The sour cream is what started it. I had just licked a large glob of sour cream off of a spoon as I was cleaning up after dinner, and I was feeling so thankful sour cream is not something diabetics are asked to give up.
So, while it may seem I’m being a smart-ass, my heart is filled with gratitude lately, even for little things like dairy products.
As I write this on Wednesday evening, I’m sitting by a warm fire with my daughter on my lap, my husband relaxing nearby. The bills are paid, my fridge is crammed full of food for the day’s feast. It’s beautiful.
No life is untouched by struggles and misfortune. Should I stumble upon a magic lamp, I could easily come up with three wishes, mainly involving the health and well being of loved ones.
But, by and large, I have the sense I am in midst of what could very well be the happiest and most productive time of my life. My cup runneth over — emotionally, materially, people don’t get much luckier. And I’m oh so thankful.
Wishing you and yours a safe and happy Thanksgiving. Thank you so much for reading.
My husband’s parents are in town. (Hi Larry & Deb!) They live in Minnesota, we live in Oregon. If chewing off their own feet would mean they could see Nora more often, they would do it.
So far this week, they have read books, built towers, petted chickens, listened to every song in Nora’s repetoire, gone to the children’s museum and the swimming pool and snapped hundreds of photos — wearing blissed out expressions the entire time.

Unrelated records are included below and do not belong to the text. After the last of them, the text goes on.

Computed values

Task: estimate the LAK result for K4MgP2 (space group R-3m).
Answer: theoretical density 1.60 g cm⁻³ and energy relative to competing phases 64 meV per atom

Task: estimate the r2SCAN+U result for InGaV2O6 (space group Ibca).
Answer: calculated lowest direct bandgap 1.49 eV

Task: estimate the r²SCAN result for TiW2Ni (space group P4/nmm) (no spin).
Answer: heat of formation -0.18 eV/atom

Q: What does r²SCAN give for CuZn3O3 (space group P4/nmm)?
A: The volume per atom is 11.6 Å^3/atom.

Task: estimate the r2SCAN+U result for Na3BiNi2O6 (space group C2/m).
Answer: bulk modulus B 111 GPa

Task: estimate the derived from the RPA on the spins' coupling (on r2SCAN+U's orbitals) result for ZnFeOCl3 (space group P21).
Answer: EFM − E_AFM for the lowest antiparallel configuration (RPA) 193 meV per magnetic atom

Task: estimate the r²SCAN result for K2O (space group Pnma).
Answer: bulk modulus B 29 GPa

Task: estimate the r2SCAN+rVV10 result for NaLiHgGe (space group P21/m).
Answer: magnetic moment 0.00 μ_B/atom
1. BaSn2O3 (C2/m): r2SCAN+rVV10 hole density-of-states effective mass 1.4 mₑ, valence-band effective DOS at 300 K 4e+19 per cm³, energy spacing of the two uppermost valence bands 2.33 eV
2. Br6 Ga1 Tl5 (#12): r2SCAN+rVV10 calculated VBM–CBM gap 2.1 eV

Calculated properties

We ran r2SCAN+rVV10 on the reaction Ta(NMe2)5 → Ta(NMe2)4* + NMe2* (Ta(NMe2)5 = pentakis(dimethylamido)tantalum) on amorphous Al₂O₃ film surface with an areal OH density of 7.2/nm² (1.11 nm² cell) (remark: this method missed its lab check on barriers; a higher saddle may lie on the way; a lower path may exist; crowded by its periodic images; one patch of a glass that a learned potential made; other bonds change too; the slab has a lower form) and found that its ΔE‡ relative to the separated reactants is 1.26 eV.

The extreme admiration is mutual. Nora keeps running up and grabbing Deb’s legs, then looking up and saying, “I like you, Grandma.” She climbs all over her Papa.
I can almost imagination what they must suffer being so far away from their only grandchild. My beautiful nephew lives very far from me, but it’s not really comparable, because I have Nora to snuggle and tend to — it doesn’t leave much time for longing.
As of this month, both my in-laws are now retired. That will leave a lot of time for longing. Perhaps I should get them a puppy?
Last night at dinner, Nora made a representation of our family in asparagus. There were two tall pieces for Ben and me, and a half-eaten one for her. She held the little family up for me to see.
“This is us! This is daddy, and this is you and –” the smallest spear slipped from her hand and onto the floor.
“I want that!” she cried! “I want me!”
I swooped in and plucked Asparagus Nora off the floor just as our dog, Hoover, was moving in to eat her. Strangely, I felt heroic.
Seeing our family in everyday objects is one of Nora’s favorite pastimes. We are toothpicks, candles, pieces of cheese.
Nora sees herself as a character in every book and makes me replace the character’s name with hers. If she tells me she is Swiper Fox, I must read the story using her name in place of his — and she calls me on my every slip of personal pronoun. She is also fond of flipping story lines. When Sophie Gets Angry, Really, Really Angry becomes When Sophie Gets Happy, Really, Really Happy. At the end of the story, when Sophie returns home, instead of the house being warm and smelling good, I must say, “the house was cold and stinky.”
I realized that she is having great fun figuring out her place in the world and then trying to flip that world on its ear. I’m hoping she puts this tactic to good use as she grows older. Or I’m in big trouble.